After I typed this, I came to realize that maybe you should just skip to the final paragraph, then if you want to, you can read the rest to see the rationale.
I have the new code up, and it certainly makes me rethink the premises of my original "outrageous" request. I see now that using all the categories complicates the problems immensely if we are trying to distinguish between poetry and prose; for example, a poem is categorized as creative writing, so when it is listed under creative writing, along with , say an essay, which is also creative writing, they both come off as prose, and we have no way to differentiate. I think that differentiation in that case is actually too complicated.
Another issue is that when the poetry category or any category listed in the array for slashes etc come up, the depiction in the final result comes out with the line-breaks in, so that the slash is not needed. To clarify: here is poetry correctly quoted with line breaks:
blah blah blah,
blah blah blah,
blah blah blah. . . no quotation marks, no slashes needed.
here is poetry correctly quoted without line breaks: "blah blah blah, / blah blah blah, / blah blah blah . . ." the slashes show the line breaks, which are needed because the line breaks are significant in poetry, unlike prose.
This is sort of like the use of the apostrophe. So many people misuse it that it is safer not to use it than to use it.

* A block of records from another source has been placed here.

ML estimates for real and hypothetical materials:

[ML-r2SCAN on a learned potential's paths] trivanadium tetrasulfide in Fd-3m, vacancy-mediated S self-diffusion, path: the easiest: migration barrier = 1.41 eV
[ML-r2SCAN+rVV10 on a learned potential's paths] PbLa2ZnS5 in I4/mcm, vacancy-mediated S self-diffusion, ion charge: -2, path: the easiest: migration barrier = 0.68 eV
[ML-HSE06 on a learned potential's paths] BaPbOTe in C2/m, vacancy-mediated Te self-diffusion, ion charge: 3, path: the easiest: migration barrier = 0.78 eV
[ML-HSE06 on a learned potential's paths] GaAlSeS2 in Cc, Ga_i diffusion, ion charge: 1, path: the easiest: migration barrier = 0.76 eV
[ML-r2SCAN on a learned potential's paths] lanthanum sesquioxide in Ia-3, vacancy-mediated La self-diffusion, ion charge: 3, path: the easiest: migration barrier = 2.15 eV
[ML-r2SCAN on a learned potential's paths] TiIrZnAl in F-43m, Zn_i diffusion, path: the easiest: migration barrier = 0.22 eV
[ML-HSE06 on a learned potential's paths] Na2MnSiS4 in I-42m, Na migration by the vacancy mechanism, charge: 1, path: the easiest: migration barrier = 0.31 eV
[ML-r2SCAN+rVV10 on a learned potential's paths] SnS in Pnma, Sn migration by the vacancy mechanism, charge: 2, path: the easiest: migration barrier = 0.84 eV
[ML-HSE06 on a learned potential's paths] tungsten(IV) selenide in R3m, Se_i diffusion, path: the easiest: migration barrier = 0.30 eV
[ML-r2SCAN on a learned potential's paths] La13Zn2 in P-1, Zn_i diffusion, path: the easiest: migration barrier = 0.43 eV
[ML-r2SCAN on a learned potential's paths] Sr2CuO2I in R-3m, vacancy-mediated O self-diffusion, ion charge: -2, path: the easiest: migration barrier = 1.13 eV
[ML-HSE06 on a learned potential's paths] Cd4Te2SeS in I-42m, Te migration by the interstitial mechanism, charge: 2, path: the easiest: migration barrier = 0.30 eV
[ML-r2SCAN on a learned potential's paths] MnV6Zn2Co2As3Pd6 in P-43m, Co_i diffusion, path: the easiest: migration barrier = 0.63 eV
[ML-HSE06 on a learned potential's paths] Sr3BiN in Pm-3m, vacancy-mediated Sr self-diffusion, ion charge: 2, path: the easiest: migration barrier = 0.76 eV
[ML-r2SCAN on a learned potential's paths] Ca3(BF4)3(BO3) in Cmc2_1, vacancy-mediated Ca self-diffusion, ion charge: 2, path: the easiest: migration barrier = 1.66 eV
[ML-HSE06 on a learned potential's paths] KBiMo2O8 in P-3m1, O_i diffusion, ion charge: 1, path: the easiest: migration barrier = 0.94 eV
[ML-HSE06 on a learned potential's paths] Ga2SbAs in Pmn21, Sb migration by the vacancy mechanism, charge: 3, path: the easiest: migration barrier = 1.67 eV
[ML-r2SCAN on a learned potential's paths] lutetium diboride in P6/mmm, B_i diffusion, path: the easiest: migration barrier = 0.44 eV
[ML-r2SCAN on a learned potential's paths] pentamolybdenum trisilicide in I4/mcm, vacancy-mediated Mo self-diffusion, path: the easiest: migration barrier = 1.98 eV
[ML-HSE06 on a learned potential's paths] BeCdTe2 in P-4m2, Te_i diffusion, path: the easiest: migration barrier = 0.19 eV
[ML-HSE06 on a learned potential's paths] GdAlO3 in Pnma, Gd migration by the vacancy mechanism, charge: 3, path: the easiest: migration barrier = 4.38 eV
[ML-r2SCAN on a learned potential's paths] Na2AmIO6 in R-3, vacancy-mediated Am self-diffusion, ion charge: 2, path: the easiest: migration barrier = 2.63 eV
[ML-r2SCAN on a learned potential's paths] Ba2Mn3 in Immm, vacancy-mediated Mn self-diffusion, path: the easiest: migration barrier = 0.79 eV
[ML-r2SCAN on a learned potential's paths] LaZr4ZnPbC4 in P4mm, vacancy-mediated C self-diffusion, path: the easiest: migration barrier = 2.96 eV
[ML-r2SCAN on a learned potential's paths] strontium metatantalate in Pbam, vacancy-mediated Sr self-diffusion, ion charge: 2, path: the easiest: migration barrier = 3.35 eV
[ML-r2SCAN+rVV10 on a learned potential's paths] HgCd7Te8 in F-43m, Cd migration by the interstitial mechanism, charge: 2, path: the easiest: migration barrier = 0.59 eV
[ML-r2SCAN on a learned potential's paths] titanium aluminium carbide 312 in P6_3/mmc, vacancy-mediated Al self-diffusion, path: the easiest: migration barrier = 0.84 eV
[ML-r2SCAN+rVV10 on a learned potential's paths] gallium(III) antimonide in F-43m, vacancy-mediated Ga self-diffusion, ion charge: 3, path: the easiest: migration barrier = 1.58 eV
[ML-HSE06 on a learned potential's paths] Li4As3NbO12 in R3, Li_i diffusion, ion charge: 1, path: the easiest: migration barrier = 0.57 eV
[ML-r2SCAN on a learned potential's paths] RbBaF3 in Pm, F_i diffusion, ion charge: -1, path: the easiest: migration barrier = 0.26 eV
[ML-HSE06 on a learned potential's paths] BaSrGa4B4O14 in P2/m, Sr_i diffusion, ion charge: 2, path: the easiest: migration barrier = 1.08 eV
[ML-r2SCAN+rVV10 on a learned potential's paths] AsTeCl in P3c1, Cl migration by the interstitial mechanism, charge: -1, path: the easiest: migration barrier = 0.34 eV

Conclusion: I really like the control over the number of words in prose that comes off really well. I like the way the actual poetry categories can be set to show the line breaks; I think if all entries showed line breaks, not just poetry, that would solve everything, and the slashes would not be needed. All one would have to do to make it work reasonably would be to reach a reasonable compromise between number of words and amount of poetry and prose one wants to show. So: no slashes, yes line breaks, yes word count. Does that make sense?